Zammuto Finds Balance on Second Solo Album

Before he began work on his next full-length, Nick Zammuto did a bit of housekeeping.

“I rearranged my studio so that I’m standing while I write,” he says. “Since I’m on my feet, the act of balancing seems to translate to hearing balance within the mix.”

But it’s not just better posture that’s making the recording process for his as-yet-untitled second solo outing decidedly different from the first. Last year’s debut was a lurching assemblage of polymath pop, miles from the playful, carefully arranged sample experiments that he undertook as one half of the Books. Zammuto blames the disjointedness of that record on a “nervous energy” that resulted from the fallout of the Books’ dissolution. The mental toll drove him back to his home studio in Vermont and resulted in tracks as disparate as “Hey” and “Zebra Butt,” the former a steady stream of staccato pop and the latter a Microsoft Sam nonsense rap.
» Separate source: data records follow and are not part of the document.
Simulation summary

PdAuPb4 (I422), pair: Au Pd by a learned potential, in random cells that it relaxed and DFT didn't → ordering energy by a learned potential, in cells that it relaxed and DFT didn't -2 meV per atom
Sc3PtCu2 (No. 164), pair: Cu Pt by a learned potential, in random cells that it relaxed and DFT didn't → ordering energy by a learned potential, in cells that it relaxed and DFT didn't 8 meV per atom
Ag2MgSiTe4 (No. 82), pair: Ag Mg by a learned potential, in random cells that it relaxed and DFT didn't → ordering energy by a learned potential, in cells that it relaxed and DFT didn't 19 meV per atom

{"compound": "BaAs₂N", "space_group": "C2/m", "method": "r2SCAN", "density of states within about 0.2 eV of the Fermi level [states/eV per atom]": 0.040}
{"compound": "silicon phosphide", "space_group": "R-3m", "system": "(0001) plane strained biaxially by +1%", "method": "r2SCAN+D3(BJ)", "volume [Å³/atom]": 20.5, "measured": "unstrained SiP (Cmc21): volume 20.64 Å³/atom (293 K, diffraction)"}
{"compound": "aluminum antimonide", "method": "HSE06", "computed smallest direct gap [eV]": 2.216, "measured": "smallest direct gap 2.3 eV (zincblende, 0 K, at zone centre)"}
{"compound": "HfZrBr₈", "space_group": "P2", "method": "B3PW91", "remark": "doubtful: it includes the strain energy of another functional's geometry", "energy of mixing from ZrBr4 and HfBr4 in the P2/c structure [meV/atom]": -0.135}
Calculated properties

Formula, Space group, Theory, Result
Sr₂MgAg, #123, r2SCAN, spectral position of the reflectivity minimum 660 nm; dip reflectivity R_dip 41 %
Ta₂NiPt, #99, r2SCAN, average Bader volume of Ta 14.9 Å³; average Bader volume of Ni 12.9 Å³; average Bader volume of Pt 19.3 Å³
Mg(H₂PO₄)₂·2H₂O, #14, r²SCAN+rVV10, average Mg Bader charge 1.79 e; average H Bader charge 0.66 e; average P Bader charge 3.89 e; average O Bader charge -1.48 e
RbK₂LuV₂O₈, #164, r2SCAN, electron density-of-states effective mass 2.8 m₀; effective DOS Nc (T = 300 K) 1.2e+20 cm^-3; energy separation between the two lowest conduction bands 0.00 eV; effective mass of a hole (m*h) 5.3 m₀; hole density-of-states effective mass 12 m₀; effective density of states for holes at room temperature 1.1e+21 cm^-3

Calculated properties

We ran Meep, on r²SCAN on PbSc2Te3Se in Pnma (gap: own, wavelength: 365, period: 100, width: 30, height: 150) and found that its extinction ratio of the wire grid at 365 nm is 34.9 dB and its wire grid polarizer transmission (365 nm) is 64 %.

When VRe4N3 in P-6m2 is calculated with Meep, on r²SCAN, the extinction ratio of the wire grid at 365 nm is 51.1 dB and the wire grid polarizer transmission (365 nm) is 59 %.

When O2W in P42/mnm is calculated with Meep, on r²SCAN+U, the extinction ratio of the wire grid at 365 nm is 1.1 dB and the wire grid polarizer transmission (365 nm) is 92 %.

When Ag2O9Pd3 in Immm (gap: HSE06, wavelength: 365, period: 100, width: 30, height: 150) is calculated with Meep, on r²SCAN, the extinction ratio of the wire grid at 365 nm is 33.4 dB and the wire grid polarizer transmission (365 nm) is 66 %.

Formula, Case, Functional, Remark, E_ad (negative values indicate attraction to the surface) [eV]
SiCl4 adsorbed on α-cristobalite SiO2(101) with 4.9 OCH3 per nm², "coverage 0.61 per nm², intact", rev-vdW-DF2//r2SCAN+rVV10, "not checked against measurements; distant slab atoms move, so it may depend on the cell's size; at best metastable, as a reacted form is lower in r2SCAN+rVV10", -0.29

By its very nature, Zammuto’s first record under his own name was “a difficult scrambled process.” But the problems surrounding the release of that album have finally been resolved. For one, Zammuto is no longer undergoing the recording all on his own.

“[The making of the first record] was a fraught and lonely process since the new band hadn’t fully formed yet,” Zammuto explains. “I was feeling beat up.”
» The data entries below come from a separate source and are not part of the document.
Computed values

* Ga1 Hf4 Mg1 N2 (P-6m2): DFT-r2SCAN density of states within about 0.2 eV of the Fermi level 0.401 states/eV per atom
* Ir1 Ni3 Pt4 (I4/mmm): DFT-PBEsol density 17.86 g/cm³, mean distance to the nearest neighbour 2.656 Å, lattice constant a 5.350 Å, lattice constant c 7.460 Å, mean distance from the Ir site to its 12 nearest neighbours 2.663 Å
* Be2 Se2 Te1 Zn1 (I-4m2): evGW0@r²SCAN calculated smallest direct gap 3.570 eV
* CsCl-type LaSb (Pm-3m): DFT-PBEsol formation energy -1.0 eV per atom; vs experimental value: LaSb (Fm-3m): formation enthalpy = -1.353 eV/atom (300 K, direct-reaction isoperibol calorimetry)
* Ag2SnBiTe4 (Imma), Imma order with 62% unlike pairs: PET-MAD-S 1.6 (machine-learned potential) volume 29 Å³ per atom
* In2TiF6 (C2/m): PET-OMat-S (machine-learned potential) (remark: without LO-TO splitting) highest zone-center phonon 559 cm⁻¹
* C1 Si1 Ti1 V1 (P-3m1), -2.4% axial strain in the [0001] direction: DFT (LDA) density of states within about 0.2 eV of the Fermi level 0.449 states/eV per atom
* Cs4RbAgO2Se (P4/mmm): SOGGA11 volume 46 Å³ per atom
* ordered CdSe0.8Te0.2 (Immm): DFT-PBEsol formation energy -0.4 eV per atom
* La2 Nb2 O9 Sr1 (I4/mmm): MACE-MPA-0 (machine-learned potential) formation energy -3.2 eV per atom
* Co8 Nb1 W1 (P4/m): DFT-PBEsol reflectance at 589 nm 61.57 %, refractive index at 589 nm 4.129, extinction coefficient at 589 nm 4.083, refractive index at 193 nm 0.924, extinction coefficient at 193 nm 2.267
* Cr1 N4 Nb2 Ti1 (Imma): DFT-r2SCAN magnetic moment 0.3 μB per atom
* Fe1 Mo4 W5 (P4/mmm), at the lattice parameters of Nb5Mo4Fe: DFT-PBEsol calculated band gap 0.0 eV
* Ag3 Au1 O8 Zn2 (P-1): DFT-r2SCAN electron effective mass 1.00 electron masses
* Cr4CP3 (C2), at 12 GPa: DFT-r2SCAN longest distance from Cr to its first shell of neighbours 2.403 Å, change in volume -6.715 %
* Ba2 Bi1 Nb1 O6 (P-1): DFT-r2SCAN calculated smallest direct gap 2.381 eV; vs experimental value: Ba2 Bi1 Nb1 O6 (double perovskite, R-3): smallest direct gap = 3.24 eV (film, UV-vis transmission and reflection)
Computed values

Al5NbTi2 (I4/mmm) was studied in LDA, where its cell volume per atom equals 15.3 Å3/atom.

WMoLa2N6 (Pm) was studied in SevenNet-l3i5 (machine-learned potential) (remark: doubtful), where its cell volume per atom equals 13.6 Å3/atom.

Within PBEsol, Pb2Sn2S3Se (R-3m) (-4.5% uniaxial strain along [0001]) is found to have a cell volume per atom of 25.0 Å3/atom.

Within MS2, Al5GaPAs5 (P3m1) is found to have a cell volume per atom of 22.5 Å3/atom.

WTi2C2 (R3m) was studied in optB88-vdW, where its cell volume per atom equals 11.7 Å3/atom.

ZnN2F2 (C2/m) (at 0.5 GPa) was studied in rVV10, where its cell volume per atom equals 13.8 Å3/atom.

AlTaNb6 (Cmmm) was studied in PBEsol, where its cell volume per atom equals 17.3 Å3/atom.

Within r2SCAN+D3(BJ), 1T-HfS2 (P-3m1) ([11-20] axis strained uniaxially by +0.75%) is found to have a cell volume per atom of 22.3 Å3/atom.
First-principles data

r2SCAN+U predicts that Ba3BiFe2O9 (P-3m1) has a PDOS(EF) of barium 5d orbitals per eV per atom of Ba of 0.001, a PDOS(EF) of bismuth 6s orbitals per eV per atom of Bi of 0.024, a PDOS(EF) of bismuth 6p orbitals per eV per atom of Bi of 0.010, a PDOS(EF) of iron 3d orbitals per eV per atom of Fe of 0.10 and a PDOS(EF) of oxygen 2p orbitals per eV per atom of O of 0.089.

r2SCAN predicts that Pd4Pt2Bi (C2/m) has a modulus of elasticity in shear of 32.4 GPa, a Young's modulus of elasticity of 91.7 GPa, a Poisson's ratio of 0.41, a density of 15 g/cm^3, a bulk modulus −V(∂P/∂V) of 175 GPa and a universal elastic anisotropy index of 2.1.

r2SCAN gives ScHf3V8 (Cm) a magnetization M of 0.00 μB per atom.

r2SCAN+U gives KCoP3O9 (P-6c2) a P–O nearest-neighbor distance of 1.49 Å, a Co–O nearest-neighbor distance of 2.10 Å and a K–O nearest-neighbor distance of 2.76 Å.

Computed values

At the GGA-PBE level, a neutral In-on-P antisite in In4PN3 (P-43m) (32-atom cell) (remark: doubtful: the moment doesn't fit the electron count, so bands are partly filled on this k-mesh) shows a calculated E_gap (HOMO-LUMO) of 0.000 eV.

At the r2SCAN+D3(BJ) level, Te-site P (site 2 of 2) in Mo2SSe2Te (P3m1) (1-in-6 replacement) shows a calculated E_gap (HOMO-LUMO) of 0.000 eV.

At the LDA level, a neutral Te monovacancy (site 5 of 6) in BiSb3Te6 (Cm) (calculated in a cell of 30 atoms) shows a calculated E_gap (HOMO-LUMO) of 0.164 eV.

According to r²SCAN, a neutral In vacancy (next to 1 As, 2 P and 1 Sb) in In6P4SbAs (C222) (24-atom cell) has a calculated E_gap (HOMO-LUMO) of 0.000 eV.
## CeRh₂GeSi [No. 107]
DFT-r2SCAN results
volume: 18 Å³/atom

Zammuto has found a helping hand in Sean Dixon, a nimble-limbed drummer whose driving grooves and playful embellishments are at the center of the band’s live show as well as the new record.

“He can ‘think’ with his instrument in a rare and beautiful way,” Zammuto says of Dixon. “Our sessions are very open, focused on capturing a kind of momentum that I can use while writing.”
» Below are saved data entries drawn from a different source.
| formula | space group | case | observed | theory | remark | result |
|---|---|---|---|---|---|---|
| Bi₂TeSe | #156 | -1.5% uniaxial strain along [1-100] | - | PBE+D3(BJ) | - | lattice parameter a 4.280 Å; length of lattice vector c 23.29 Å; crystal density 8.347 g/cm^3; mean distance to the closest neighbouring atom 3.007 Å; minimum distance from Bi to its nearest neighbors 2.888 Å; maximum first-shell bond length around bismuth 3.367 Å |
| Pb₂CO₃Br₂ | #127 | at 2.5 GPa | - | r2SCAN | - | harmonic average of the effective mass of holes over crystal directions 0.780 m_e |
| InGaS₂ | #164 | +1.5% biaxial strain in the (0001) plane | - | GW (G₀W₀@PBE) | - | calculated band gap Eg 1.57 eV |
| La₂BiAlO₆ | #12 | - | - | MACE-MPA-0 (machine-learned potential) | - | atomic volume 14.0 Å³/atom |
| Ba₄SrV₅O₁₄ | #164 | - | - | PBE+U | - | atomic volume 14.9 Å³/atom |
| RhCu | #187 | +2% biaxial strain in the (0001) plane, other dimensions held | - | PBEsol | - | net spin moment 0.16 Bohr magnetons per atom |
| wurtzite cadmium(II) telluride | - | +1% biaxial strain in the (0001) plane | unstrained CdTe (zincblende, F-43m): electron mass 0.1 m_e | r2SCAN+rVV10 | - | electron effective mass m* 0.08 m_e |
| silicon dioxide (SiO₂) | #46 | - | SiO2 (P3121): volume 12.58 Å³/atom (diffraction) | Vashishta (force field) | - | atomic volume 17.1 Å³/atom |
| HfZr3O8 | I-42m | at 12 GPa | - | r2SCAN | - | atomic volume 10.6 Å³/atom |
| InSc₃O₆ | #8 | +3.6% biaxial strain in the (010) plane | - | PBE | - | calculated smallest valence-to-conduction band gap at the same k-point 3.263 eV |
| Mg3SeTe2 | P-6m2 | - | - | PBEsol | without LO-TO splitting | top zone-centre optical mode 319 cm^-1 |
| RuNi | #166 | - | - | r2SCAN | - | lattice parameter a 2.601 Å; length of lattice vector c 12.50 Å; crystal density 10.87 g/cm^3; mean distance to the closest neighbouring atom 2.568 Å; minimum distance from Ru to its nearest neighbors 2.568 Å; maximum first-shell bond length around ruthenium 2.601 Å |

Computed values

Task: estimate the DFT-PBEsol result for Cs2NaAlCl6 [Fm-3m] (-3% biaxial strain in the (001) plane) (remark: doubtful).
Answer: hole mass (harmonic mean over directions) 1.424 m_e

DFT results

tetragonal manganese aluminum carbide (Mn₄Al₄C) in I4/mmm; GGA-PBE; calculated band gap: 0.00 eV
tetragonal thallium mercury fluoride (TlHgF₂) in I4/mmm; r²SCAN; calculated band gap: 2.31 eV
orthorhombic DySI in Pmmn; HSE (remark: 4f levels left out); calculated band gap: 3.40 eV
monoclinic scandium hafnium titanium nitride (ScHf₂TiN₅) in Cm; HSE; calculated band gap: 1.88 eV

compound & space group & functional & enthalpy of mixing ΔH$_{mix}$ from the Fm$\bar{3}$m end members HfFe$_{2}$Al and ZrFe$_{2}$Al [meV atom⁻¹] & ν$_{VRH}$ & longitudinal acoustic velocity (polycrystalline average) [km s⁻¹] & speed of sound (shear waves, polycrystal) [km s⁻¹] & Debye temperature from elastic constants [K] \\
\hline
HfZr$_{2}$Fe$_{6}$Al$_{3}$ & Immm, orthorhombic & DFT-PBEsol & 0.132 & 0.270 & 6.219 & 3.493 & 488.5 \\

First-principles data

Calculations on Co₃Cl₅Br (space group Cm) with rev-vdW-DF2 yield a theoretical density of 3.872 g/cc, an average nearest-neighbour interatomic distance of 2.421 angstrom, a lattice parameter a of 15.39 angstrom, a lattice constant b of 3.521 angstrom, a length of lattice vector c of 7.081 angstrom and an angle β between the conventional lattice vectors a and c of 104.0 degrees.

Zammuto makes his way to the studio. / Photo by Nick Zammuto

And it’s that momentum, conjured by playing with a live band, that Zammuto is attempting to capture now. After all the flux and pain that the divorce of his musical marriage to Books bandmate Paul de Jong caused, Zammuto has finally found some balance. Much of that has come by way of his live band.

“There is a pleasant floating feeling I get when I’m traveling with the band, or here at home watching nature run its course,” Zammuto explains. “It’s a feeling of stillness and motion at the same time. I’m trying to capture that in the new tracks.”

Though he knows what he wants, the record itself is, perhaps a bit ironically, still in flux. Zammuto is hesitant to describe the way it sounds, outside of this feeling, if only because it’s still very much in progress.

“Sinker” the first track that Zammuto has released from the new record (and streaming below) seems an apt sonic manifestation of his abstract ideas, moving away from the manic instrumentation of his debut in favor of Dixon’s controlled polyrhythms and slow guitar swells. It’s something more centered, confident, and controlled than anything Zammuto has attempted in the past. Though an IndieGoGo campaign stands between the band and the completion of the record, if “Sinker” is any indication, the chaos that birthed the project has been supplanted with a blissful momentum.

“It’s funny,” Zammuto says. “But it feels like the first time I’ve ever been in a band.”